Share your dilemmas and get honest opinions from other Mumsnetters.

To have a rule not to lend money?

134 replies

Autumnbum · 16/10/2024 18:05

Long story short, I’m due to come into a lot of money I plan on paying off my mortgage but still should leave a considerable sum. I no longer work (early 40s) and this money is to last me the rest of my life. I won’t get a good pension because I only worked part time.
My best friends know about the fight we have been through and I haven’t disclosed the actual amount I will receive.
One of my friends is going through a nasty divorce, has stated that money is tight and she needs a new bathroom and kitchen, but then she’s dropped little comments here and there about how I could lend her money so she can sort her house out, this has all been said in jest and she hasn’t out right said can you lend me £££.
I have always believed that when you lend money it comes between you and ruins friendships, but then would she resent me for not even considering it?
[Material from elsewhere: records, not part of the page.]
Estimates, from a fitted model

# ML-estimated second-order elastic constant C11 [GPa]; ML-estimated highest phonon frequency [cm⁻¹]; ML-estimated melting point [K]
YSi2Ni2C is 264 650 1700
Sn7Er6O23 is 332 760 2200
B1.4SiMo5Pt0.6 is 439 550 2300
Ba3Ta2Cd0.98Ni0.02O9 is 238 840 2200
Cd2Si is 107 210 850
TaMn is 380 250 2300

Surrogate-model predictions.

| Formula | Space group | Functional | Remark | Result |
|---|---|---|---|---|
| In0.125Ga0.875As0.1875Sb0.8125/Al0.8125Ga0.1875As0.0625Sb0.9375 (substrate: GaAs(001)) | - | ML-HSE06+SOC | this method failed a lab check | hole barrier from the first layer into the second 0.31 eV |
| amorphous Ge0.96Ti0.04O1.31N0.46 | - | ML-DFT-HSE06 | a learned potential made the glass | estimated gap with tail states 3.42 eV |
| La4Pt3Pd5 | Pm | ML-DFT-r2SCAN | - | bulk modulus 109 GPa |
| 1T-TaSe2/single-layer ZrSe2 contact | - | ML-r2SCAN+rVV10 with HSE06 band edges | this method failed a lab check | electron barrier 0.26 eV |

formula	symmetry	case	method	barrier height for migration [eV]
GeO2	Pbca	O migration by the vacancy mechanism, charge: -2, path: the easiest	ML-r2SCAN on a learned potential's paths	1.3
monoclinic NiU$_2$Li$_6$Na$_2$Rb$_2$Br$_{20}$	C2, no. 5	migration of the bromine vacancy, ion charge: -1, path: the easiest	ML-r2SCAN+U+rVV10 on a learned potential's paths	0.5
NdNiSnH	Pnma	H migration by the vacancy mechanism, path: the easiest	ML-r2SCAN on a learned potential's paths	1.0
NaNbO3	R3c	Na migration by the vacancy mechanism, charge: 1, path: the easiest	ML-r2SCAN on a learned potential's paths	1.3
triclinic TiMgCuO$_4$	P$\bar{1}$, no. 2	$\mathrm{O_{i}}$ migration, ion charge: 2, path: the easiest	ML-HSE06 on a learned potential's paths	0.9
MnS	Fm-3m	S migration by the vacancy mechanism, charge: -2, path: the easiest	ML-HSE06 on a learned potential's paths	1.5
tetragonal HfMg$_2$O$_4$	P4$_1$22, no. 91	$\mathrm{Mg_{i}}$ migration, ion charge: 2, path: the easiest	ML-HSE06 on a learned potential's paths	0.6
rhombohedral Sn$_5$Zn$_3$Sc$_6$Li$_6$O$_{25}$	R3, no. 146	migration of the zinc vacancy, ion charge: 2, path: the easiest	ML-HSE06 on a learned potential's paths	1.3
tetragonal VScSi	P4/nmm, no. 129	migration of the silicon vacancy, path: the easiest	ML-r2SCAN on a learned potential's paths	1.7
tetragonal Ag$_2$Sr$_2$TeSF$_2$	P4mm, no. 99	migration of the silver vacancy, ion charge: 1, path: the easiest	ML-HSE06 on a learned potential's paths	0.0
orthorhombic IrNi$_6$Mo$_2$	Fmmm, no. 69	migration of the iridium vacancy, path: the easiest	ML-r2SCAN on a learned potential's paths	2.3
Li2GeO3	Cmc21	O migration by the vacancy mechanism, charge: 2, path: the easiest	ML-r2SCAN on a learned potential's paths	0.9
rhombohedral SiSb$_2$Te$_4$	R$\bar{3}$m, no. 166	migration of the tellurium vacancy, ion charge: -2, path: the easiest	ML-r2SCAN+rVV10 on a learned potential's paths	1.0
SnMo7	P-43m	Mo migration by the vacancy mechanism, path: the easiest	ML-r2SCAN on a learned potential's paths	1.5
orthorhombic CuSr$_2$O$_3$	Immm, no. 71	migration of the oxygen vacancy, ion charge: -2, path: the easiest	ML-HSE06 on a learned potential's paths	1.1
ZnTe	-	migration of the zinc vacancy, ion charge: 2, path: the easiest	ML-HSE06 on a learned potential's paths	1.3
orthorhombic K$_8$As$_2$Te	Immm, no. 71	migration of the potassium vacancy, ion charge: 3, path: the easiest	ML-HSE06 on a learned potential's paths	0.2
hexagonal Pd$_6$Co$_6$Mg	P6/mmm, no. 191	migration of the cobalt vacancy, path: the easiest	ML-r2SCAN on a learned potential's paths	1.0
monoclinic V$_2$CaO$_6$	C2/m, no. 12	$\mathrm{Ca_{i}}$ migration, ion charge: 2, path: the easiest	ML-r2SCAN on a learned potential's paths	0.6
CaPdBC	P4/nmm	Ca migration by the vacancy mechanism, path: the easiest	ML-r2SCAN on a learned potential's paths	1.2
monoclinic Ta$_2$MnCa$_2$O$_8$	C2/c, no. 15	$\mathrm{Ca_{i}}$ migration, ion charge: 2, path: the easiest	ML-r2SCAN+U on a learned potential's paths	0.9
orthorhombic SrSi$_2$	Pnma, no. 62	migration of the strontium vacancy, path: the easiest	ML-HSE06 on a learned potential's paths	1.1
Li2PaNbO6	R3	Li migration by the vacancy mechanism, charge: 1, path: the easiest	ML-r2SCAN on a learned potential's paths	1.2
monoclinic Sc$_2$BaTe$_4$	P2/m, no. 10	migration of the scandium vacancy, ion charge: 1, path: the easiest	ML-HSE06 on a learned potential's paths	1.3
monoclinic Pd$_3$Y$_2$Se$_6$S$_3$	C2, no. 5	$\mathrm{Se_{i}}$ migration, path: the easiest	ML-HSE06 on a learned potential's paths	0.5
orthorhombic BaBiO$_4$Sc	Pnma, no. 62	migration of the barium vacancy, ion charge: 2, path: the easiest	ML-r2SCAN on a learned potential's paths	2.6
Na2ZrTe3	C2/m	Na migration by the vacancy mechanism, charge: 1, path: the easiest	ML-r2SCAN on a learned potential's paths	0.6
rhombohedral Cu$_2$Rh$_7$Sr$_3$	R$\bar{3}$m, no. 166	$\mathrm{Sr_{i}}$ migration, path: the easiest	ML-r2SCAN on a learned potential's paths	0.7
Li4CrTi3S8	Cm	S migration by the vacancy mechanism, charge: -2, path: the easiest	ML-HSE06 on a learned potential's paths	1.2
orthorhombic Ti$_{11}$Si$_5$	Amm2, no. 38	$\mathrm{Si_{i}}$ migration, path: the easiest	ML-r2SCAN on a learned potential's paths	1.5
GeO	Pbcm	Ge migration by the vacancy mechanism, charge: 2, path: the easiest	ML-HSE06 on a learned potential's paths	0.7
cubic Hf$_3$TaN$_4$	Pm$\bar{3}$m, no. 221	migration of the nitrogen vacancy, path: the easiest	ML-r2SCAN on a learned potential's paths	2.5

ML estimates for possibly hypothetical materials

With ML-r²SCAN, we obtain for Rb₂KScF₆ [No. 225] a largest gap in the vibrational density of states (VDOS) of 135 cm^-1.
With ML-r²SCAN, we obtain for InHf₃F₁₅ [No. 167] a largest gap in the vibrational density of states (VDOS) of 32 cm^-1.
Calculations on AlInP₂O₈ [No. 6] with ML-r²SCAN yield a largest gap in the vibrational density of states (VDOS) of 179 cm^-1.
Calculations on Tl₂SrCl₄ [No. 55] with ML-r2SCAN+rVV10 yield a largest gap in the vibrational density of states (VDOS) of 7 cm^-1.
With ML-r²SCAN, we obtain for NaAg₂AsS₄ [No. 121] a largest gap in the vibrational density of states (VDOS) of 73 cm^-1.
With ML-r²SCAN, we obtain for ZrTi₃GeB₁₂Rh [No. 2] a largest gap in the vibrational density of states (VDOS) of 58 cm^-1.
With ML-r2SCAN+rVV10, we obtain for TlS [No. 140] a largest gap in the vibrational density of states (VDOS) of 44 cm^-1.
With ML-r²SCAN, we obtain for KBF₄ [No. 140] a largest gap in the vibrational density of states (VDOS) of 244 cm^-1.
Calculations on SrIrO₃ [No. 15] with ML-r²SCAN yield a largest gap in the vibrational density of states (VDOS) of 58 cm^-1.
With ML-r²SCAN, we obtain for Nb₂S₅ [No. 8] a largest gap in the vibrational density of states (VDOS) of 22 cm^-1.
Calculations on NaVO₂F₂ [No. 14] with ML-r²SCAN yield a largest gap in the vibrational density of states (VDOS) of 123 cm^-1.
Calculations on Sr₄CaF₁₀ [No. 87] with ML-r²SCAN yield a largest gap in the vibrational density of states (VDOS) of 4 cm^-1.
With ML-r2SCAN+U, we obtain for WGeMoO₅ [No. 1] a largest gap in the vibrational density of states (VDOS) of 27 cm^-1.
With ML-r2SCAN+rVV10, we obtain for Y₂Ag₂Po₃S [No. 8] a largest gap in the vibrational density of states (VDOS) of 31 cm^-1.
With ML-r²SCAN, we obtain for Sr4NaSb3O12 [Im-3m] a largest gap in the vibrational density of states (VDOS) of 65 cm^-1.
Calculations on Fr₃YP₂O₈ [No. 62] with ML-r²SCAN yield a largest gap in the vibrational density of states (VDOS) of 333 cm^-1.
With ML-r²SCAN, we obtain for Na₂Ga₆Te₁₁Ru₂S₃ [No. 1] a largest gap in the vibrational density of states (VDOS) of 45 cm^-1.
With ML-r2SCAN+rVV10, we obtain for PtSe₂ [No. 166] a largest gap in the vibrational density of states (VDOS) of 16 cm^-1.
With ML-r²SCAN, we obtain for LuWO₄Cl [No. 2] a largest gap in the vibrational density of states (VDOS) of 329 cm^-1.
Calculations on Y₂InPO₇ [No. 74] with ML-r²SCAN yield a largest gap in the vibrational density of states (VDOS) of 61 cm^-1.
With ML-r²SCAN, we obtain for EuBePoS [No. 186] a largest gap in the vibrational density of states (VDOS) of 166 cm^-1.
Calculations on Sn(SiO₃)₂ [No. 14] with ML-r²SCAN yield a largest gap in the vibrational density of states (VDOS) of 114 cm^-1.
With ML-r²SCAN, we obtain for AlOF [No. 84] a largest gap in the vibrational density of states (VDOS) of 11 cm^-1.
Calculations on Ba₂CoTaO₆ [No. 139] with ML-r2SCAN+U yield a largest gap in the vibrational density of states (VDOS) of 73 cm^-1.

How do I say no without her resenting me?

OP posts:
CecilyP · 17/10/2024 08:35

cestlavielife · 16/10/2024 18:09

She does not "need" new kitchen bathroom. Nice to have.
Just say no.

I agree with this. And once you start lending her money for this she will be needing’ loads of other things.

smallsilvercloud · 17/10/2024 08:40

The money I have lent, rather small amounts, I've never got back from friends in the past, I wouldn't dream of lending a large amount, I can't believe people have the cheek to ask, she needs to do the same as everyone else, save or get on credit.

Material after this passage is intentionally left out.